I asked dealers at the Central States Numismatic Society how business was yesterday when I arrived in late afternoon.
It was the tail end of setup day and things were quieting down.
A couple of dealers who arrived in the morning at 9 o'clock said they had a really good day. A couple more dealers who said they arrived around 11 o'clock said not so good.
Can the show have peaked in the first two hours?
That is a premature conclusion. There is a natural variability to how business unfolds at any show.
The only solid conclusion that can be drawn at this stage before the public has even set foot on the bourse floor is that yesterday was a dealer-teo-dealer event.
As I walked around the bourse floor I was struck by the wallMark table, or rather 14 or so tables that face two aisles.
There was a wide variety of material being set out. Most of it was in the usual exhibit cases.
However on a couple of tables the firm had stacked silver dollars, half dollars, quarters, etc., with price tags in front of each stacked area.
I don't recall every seeing anything like it an a coin show.
Imagine coins not in slabs. They are not behind glass. They are just there. A good bump might send them toppling.

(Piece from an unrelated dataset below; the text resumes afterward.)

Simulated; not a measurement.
{"property": "binding energies and charge levels of a defect pair", "host": "α-quartz SiO₂", "formula": "SiO2", "space_group": "P3_221", "defect": "As on a site of Si next to an interstitial F", "symbol": "As_Si–F_i", "method": "The defects' values and the gaps are calculated by DFT, and not measured. The main ones are the hybrid HSE06's, with PBE0's and r²SCAN's beside them where those were obtained. The program is the DFT code, a plane-wave PAW code, at 420 eV, with one mean-value k-point in each supercell. In every functional the cell is held at r²SCAN's lattice, and the host's sites and the distances between them are r²SCAN's. At each charge r²SCAN relaxed many starts in the small cell (sites, bonds made or broken, spins and random moves), and the best of those in the main cell. HSE06 then relaxed the best few at the charges that might be stable, with further starts where a carrier might settle on one atom. PBE0, whose gap is wider, relaxed HSE06's lowest states again. Charged cells have Kumagai and Oba's correction (Phys. Rev. B 89, 195205), by our own code, with the static permittivity. Band edges are the perfect crystal's in the same functional, a hybrid's from a coarse mesh plus r²SCAN's change to a fine one, and they aren't shifted to the measured gap. As a check of the size, r²SCAN's lowest structures were relaxed again in the large cell. There is no spin–orbit coupling, dispersion term or vibrational energy. Each run's spin is collinear and fixed. Open shells with no net spin were tried only on dangling bonds in a covalent crystal, or where some moments had turned over by themselves. Holes on separate anions were mostly tried only with parallel spins, so their net spin is undecided.", "known_error": "Against 60 measured levels of pairs, most of them in Si and none a deep one in an oxide, this method's HSE06 missed by 0.09 eV on average and by at most 0.42, so close levels or spins may be in the wrong order, and 14 of the 60 came out metastable or at or beyond a band's edge. Against 18 measured binding energies HSE06 missed by 0.21 eV on average and by at most 0.74, nearly always binding too strongly. Other functionals' values weren't checked against measurements. Levels in wide-gap oxides and nitrides are probably less sure, since they move with the share of exact exchange. The large cell moved about 95% of r²SCAN's levels and bindings by 0.09 eV or less, though it tends to move a layered host's further. Searching 61 defects again, with three times the random moves, found a lower state in HSE06 for 5 of them, by 0.2 to 0.5 eV, and at 7 of 183 stable charges.", "definitions": "The two parts are nearest neighbours of their kinds of site, and an interstitial lies beside its partner or on an atom beside it. A binding energy is the separate parts' energy less the pair's, so it's positive where they attract. At a fixed charge the parts share it in the cheapest way that their counted states allow, which may leave a hole (h⁺) or an electron (e⁻) to the crystal. At a given Fermi level each has its own stable charge, and electrons come and go at that level. A neutral defect is the lowest of its neutral state and its charged ones with their carriers given to the crystal, at the band's edge or self-trapped. Each charge has the lowest sites, shape and spin that were found for it, so a level may join states on unlike sites. Levels are thermodynamic. Stable charges, structures and unlabelled values are HSE06's. A level at or just beyond an edge is of a localised state, and may lie inside the real gap, above all where HSE06's is too narrow. Another functional's values are for the same charges, from its own valence band, and may lie outside its own gap. They're left out where no such state was obtained in it, or its lowest isn't counted. A state isn't counted if a carrier has over 30% of its weight spread on the far half of the atoms, so shallow, hydrogen-like levels are missing, and such a donor or acceptor shows as charged across the gap. Nor is one in which the host breaks down at an extreme charge, by joining its anions with more holes than the parts bring or by further atoms leaving their sites, though most that have a milder charge's shape do count, as do most pairs with v_O at +2. Such states weren't searched in full. A state's energy is its cell's less the perfect cell's, with its electrons exchanged at the valence band's top and no reservoir for its atoms. Its nearest atoms are in Å from its middle. An atom's moment is the spin in its share of the cell, which can be a neighbour's dangling bond's. A small v is a vacancy.", "notes_with_values_in_HSE06_unless_they_name_another_method": ["Some of these results are doubtful; see the notes after them."], "band_gap_eV": {"HSE06": 7.78, "PBE0": 8.55, "r2SCAN": 6.6}, "binding_energies": {"at_fixed_charge": [{"reaction": "As_Si(+1) + F_i(0) → As_Si–F_i(+1)", "binding_eV": {"HSE06": 0.02, "PBE0": 0.01}}, {"reaction": "As_Si(+1) + F_i(-1) → As_Si–F_i(0)", "binding_eV": {"HSE06": 1.85, "PBE0": 1.85, "r2SCAN": 1.84, "r2SCAN_in_the_large_cell": 1.85}}, {"reaction": "As_Si(-1) + F_i(-1) → As_Si–F_i(-2)", "binding_eV": {"HSE06": -0.47, "PBE0": -0.47, "r2SCAN": -0.47, "r2SCAN_in_the_large_cell": -0.35}}], "by_fermi_level_in_HSE06": [{"fermi_level": "the valence band's top", "reaction": "As_Si(+1) + F_i(+1) + e⁻ → As_Si–F_i(+1)", "binding_eV": {"HSE06": -0.87}}, {"fermi_level": "mid-gap", "reaction": "As_Si(+1) + F_i(-1) → As_Si–F_i(0)", "binding_eV": {"HSE06": 1.85}}, {"fermi_level": "the conduction band's bottom", "reaction": "As_Si(-1) + F_i(-1) → As_Si–F_i(-2)", "binding_eV": {"HSE06": -0.47}}], "between_neutral_defects_in_HSE06": {"binding_eV": {"HSE06": 4.25}, "with_their_carriers_in_the_crystal": []}}, "stable_charges_in_HSE06": [1, 0, -2], "charge_transition_levels": [{"transition": "(+1/0)", "above_valence_band_eV": {"HSE06": 0.21, "PBE0": 0.61}, "below_conduction_band_in_HSE06_eV": 7.57}, {"transition": "(0/-2)", "above_valence_band_eV": {"HSE06": 5.55, "PBE0": 5.94, "r2SCAN": 4.62, "r2SCAN_in_the_large_cell": 4.57}, "below_conduction_band_in_HSE06_eV": 2.23}], "levels_of_metastable_charges_between": [{"transition": "(0/-1)", "above_valence_band_eV": {"HSE06": 5.69, "r2SCAN": 4.66}, "below_conduction_band_in_HSE06_eV": 2.09}, {"transition": "(-1/-2)", "above_valence_band_eV": {"HSE06": 5.41, "r2SCAN": 4.58}, "below_conduction_band_in_HSE06_eV": 2.38}], "parts_alone": {"As_Si": {"stable_charges_in_HSE06": [1, -1], "charge_transition_levels": [{"transition": "(+1/-1)", "above_valence_band_eV": {"HSE06": 4.39, "PBE0": 4.78, "r2SCAN": 3.46, "r2SCAN_in_the_large_cell": 3.47}, "below_conduction_band_in_HSE06_eV": 3.39}], "levels_of_metastable_charges_between": [{"transition": "(+1/0)", "above_valence_band_eV": {"HSE06": 4.45, "PBE0": 4.84, "r2SCAN": 3.43, "r2SCAN_in_the_large_cell": 3.41}, "below_conduction_band_in_HSE06_eV": 3.34}, {"transition": "(0/-1)", "above_valence_band_eV": {"HSE06": 4.33, "PBE0": 4.72, "r2SCAN": 3.5, "r2SCAN_in_the_large_cell": 3.53}, "below_conduction_band_in_HSE06_eV": 3.45}]}, "F_i": {"stable_charges_in_HSE06": [1, 0, -1], "charge_transition_levels": [{"transition": "(+1/0)", "above_valence_band_eV": {"HSE06": 0.88, "PBE0": 1.27, "r2SCAN": -0.11, "r2SCAN_in_the_large_cell": -0.09}, "below_conduction_band_in_HSE06_eV": 6.9}, {"transition": "(0/-1)", "above_valence_band_eV": {"HSE06": 2.05, "PBE0": 2.44, "r2SCAN": 1.3, "r2SCAN_in_the_large_cell": 1.3}, "below_conduction_band_in_HSE06_eV": 5.74}]}}, "states": [{"method": "HSE06", "charge": 2, "stable_for_fermi_levels_eV": null, "net_spin_μB": 0, "structure": "One As lies between the sites, with 4 O at 1.64 to 1.85 Å. One F lies between the sites, with 1 O at 1.41 Å. A 4-fold site of Si is empty, 1.42 Å from the As and 2.05 Å from the F. Those two atoms are 3.32 Å apart.", "energy_eV": {"HSE06": -5021.51}, "of_which_Kumagai_Oba_correction_eV": 1.653}, {"method": "HSE06", "charge": 1, "stable_for_fermi_levels_eV": [0.0, 0.21], "net_spin_μB": 1, "structure": "One F lies between the sites, with 2 O at 1.93 to 2.38 Å and 1 As at 2.35 Å. One As lies on a 4-fold site of Si, with 4 O at 1.67 to 1.69 Å. Those two atoms are 2.35 Å apart. Its largest moments, in μB, are 0.54 on F and 0.40 on O.", "energy_eV": {"HSE06": -5022.319}, "of_which_Kumagai_Oba_correction_eV": 0.466, "nearest_atoms": ["F 0.54 0.44 -0.95", "As -0.54 -0.44 0.95", "O 0.98 -0.14 1.59", "O -1.30 0.98 0.47", "O -0.60 -1.71 -0.14", "O -1.47 -0.99 2.24", "O 2.36 0.41 -1.59"]}, {"method": "HSE06", "charge": 0, "stable_for_fermi_levels_eV": [0.21, 5.55], "net_spin_μB": 0, "structure": "One F lies between the sites, with 1 As at 1.76 Å, 7 O at 2.35 to 3.02 Å and 3 Si at 2.83 to 2.99 Å. One As lies on a 4-fold site of Si, with 4 O at 1.70 to 1.75 Å and 1 F at 1.76 Å. Those two atoms are 1.76 Å apart.", "energy_eV": {"HSE06": -5022.105}, "of_which_Kumagai_Oba_correction_eV": 0, "nearest_atoms": ["F 0.42 0.31 -0.71", "As -0.42 -0.31 0.71", "O 1.00 -0.04 1.60", "O -0.57 -1.79 -0.14", "O -1.46 1.04 0.49", "O -1.34 -0.91 2.07"], "next_state_found": {"method": "HSE06", "higher_by_eV": {"HSE06": 0.18}, "net_spin_μB": 0, "structure": "One As lies on a 4-fold site of Si, with 4 O at 1.71 to 1.74 Å and 1 F at 1.72 Å. One F lies between the sites, with 1 As at 1.72 Å and 6 O at 2.34 to 3.00 Å. Those two atoms are 1.72 Å apart."}}, {"method": "HSE06", "charge": -1, "stable_for_fermi_levels_eV": null, "net_spin_μB": 1, "structure": "One As lies 0.35 Å from a 4-fold site of Si, with 4 O at 1.77 to 1.87 Å and 1 F at 1.84 Å. One F lies between the sites, with 1 As at 1.84 Å, 8 O at 2.51 to 3.02 Å and 3 Si at 2.75 to 3.16 Å. Those two atoms are 1.84 Å apart. Its largest moments, in μB, are 0.42 on As, 0.16 on O, 0.13 on O and 0.13 on O.", "energy_eV": {"HSE06": -5016.413}, "of_which_Kumagai_Oba_correction_eV": 0.243}, {"method": "HSE06", "charge": -2, "stable_for_fermi_levels_eV": [5.55, 7.78], "net_spin_μB": 0, "structure": "One O lies between the sites, with 1 Si at 1.58 Å and 1 As at 1.92 Å. One O lies between the sites, with 2 Si at 1.59 to 1.62 Å. One As lies 0.34 Å from a 4-fold site of Si, with 4 O at 1.81 to 2.08 Å. One F lies between the sites, with 1 Si at 1.72 Å. A 2-fold site of O is empty, 1.58 Å from the O, 1.02 Å from the O and 3.43 Å from the As. A 2-fold site of O is empty, 1.26 Å from the O, 3.37 Å from the O and 1.43 Å from the As. The two empty sites are 2.62 Å apart.", "energy_eV": {"HSE06": -5011.005}, "of_which_Kumagai_Oba_correction_eV": 1.146, "nearest_atoms": ["O 0.17 0.07 -0.58", "O 1.80 1.78 0.29", "As -0.54 -1.71 -0.68", "F -2.06 -0.77 1.16", "Si 0.58 0.82 0.75", "Si 1.93 2.81 -0.92", "Si -3.08 -1.38 2.39", "O -1.63 -1.06 -1.97", "O 0.69 -2.24 -1.92", "O -1.72 -3.42 -0.69", "O 1.93 4.24 -0.17"], "next_state_found": {"method": "HSE06", "higher_by_eV": {"HSE06": 0.56}, "net_spin_μB": 0, "structure": "One As lies 0.49 Å from a 4-fold site of Si, with 4 O at 1.83 to 2.07 Å and 1 F at 1.93 Å. One F lies between the sites, with 1 As at 1.93 Å, 8 O at 2.50 to 2.84 Å and 3 Si at 2.65 to 3.10 Å. Those two atoms are 1.93 Å apart."}}], "search": {"charges_tried": [-4, -3, -2, -1, 0, 1, 2], "r2SCAN_relaxations_in_the_small_cell": 392, "r2SCAN_relaxations_in_the_main_cell": 48, "HSE06_relaxations": 25}, "host_crystal": {"lattice": "relaxed in r²SCAN", "primitive_cell_Å": ["4.9208 0.0000 0.0000", "-2.4604 4.2615 0.0000", "0.0000 0.0000 5.4165"], "atoms_Å": ["Si 2.3079 0.0000 3.6110", "Si -1.1539 1.9987 1.8055", "Si 1.3064 2.2628 0.0000", "O -1.0889 3.1153 2.9720", "O 0.3069 1.7608 1.1665", "O 0.7820 3.6469 4.7775", "O 3.2424 0.6146 2.4444", "O 1.3715 1.1462 4.2499", "O 2.7673 2.5007 0.6389"], "static_permittivity_in_r2SCAN_xx_yy_zz": [4.4, 4.4, 4.6], "supercells": {"small": {"atoms": 72, "nearest_image_Å": 10.1}, "main": {"atoms": 144, "nearest_image_Å": 13, "matrix": [[-2, 1, 0], [-2, -3, 0], [2, 1, 2]], "k_point": [0.23, -0.23, -0.25]}, "large": {"atoms": 288, "nearest_image_Å": 16.9}}}, "notes_on_the_results": {"notes_with_values_in_HSE06_unless_they_name_another_method": ["As_Si–F_i(-2) has more of the host's atoms off their sites than at 0, so its further carriers may be held by the rearranged host as much as by the defect.", "F_i(+1) is metastable: in r²SCAN the same atoms are 0.52 eV lower as another defect, which isn't counted and wasn't itself searched. There: One O lies between the sites, with 1 O at 1.52 Å and 1 Si at 1.65 Å. One F lies 0.48 Å from a 2-fold site of O, with 2 Si at 1.69 to 1.83 Å. Those two atoms are 2.38 Å apart.", "F_i(+1) is metastable: in HSE06 the same atoms are 0.21 eV lower as another defect, which isn't counted and wasn't itself searched. There: One O lies between the sites, with 1 O at 1.45 Å and 1 Si at 1.62 Å. One F lies 0.62 Å from a 2-fold site of O, with 2 Si at 1.72 Å. Those two atoms are 2.37 Å apart. Of the host's other atoms, these have drawn apart: Si–O from 1.61 to 2.31 Å.", "In r²SCAN, at some Fermi levels, the atoms of F_i are lower as another defect of charge +1, which isn't counted. There: One O lies between the sites, with 1 O at 1.52 Å and 1 Si at 1.65 Å. One F lies 0.48 Å from a 2-fold site of O, with 2 Si at 1.69 to 1.83 Å. Those two atoms are 2.38 Å apart."]}, "run_times": ["search of many r²SCAN relaxations, four at a time, in the small cell, 11 runs (72 to 73 atoms): 486 to 1,582 s each on 16 vCPUs (AMD EPYC).", "r²SCAN relaxation, in the main cell, 49 runs: 29 to 255 s each on 8 vCPUs (AMD EPYC, Intel Xeon).", "HSE06 band edges, in the primitive cell (9 atoms): 14 s on 32 vCPUs (AMD EPYC).", "r²SCAN band edges, in the primitive cell, 2 runs (9 atoms): 5 to 16 s each on 32 vCPUs (AMD EPYC).", "HSE06 relaxation, in the main cell, 26 runs: 5 to 22 s each on one H100.", "HSE06 relaxation, in the main cell, which ended unfinished, 2 runs: 25 to 27 s each on one H100.", "r²SCAN relaxation, in the large cell: 27 s on 32 vCPUs (AMD EPYC).", "r²SCAN relaxation, in the large cell, 3 runs: 6 to 11 s each on one H100.", "PBE0 relaxation, in the main cell, 4 runs: 5 to 7 s each on one H100.", "PBE0 band edges, in the primitive cell (9 atoms): 12 s on 32 vCPUs (AMD EPYC)."]}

When the public is admitted, they might be as drawn to the raw coins as I was. If they end up buying some of these pieces, then I expect the technique will catch on.
All of the coins are circulated and there is no harm done if they are handled. I will be making my way back there later in the show to see how much in the way of sales might be generated.
As I walked the floor I also noticed many of the major players in the industry present. Central States is a major show that draws a top-notch group of dealers.
If you live within driving distance, it is not too late to get in the car and come.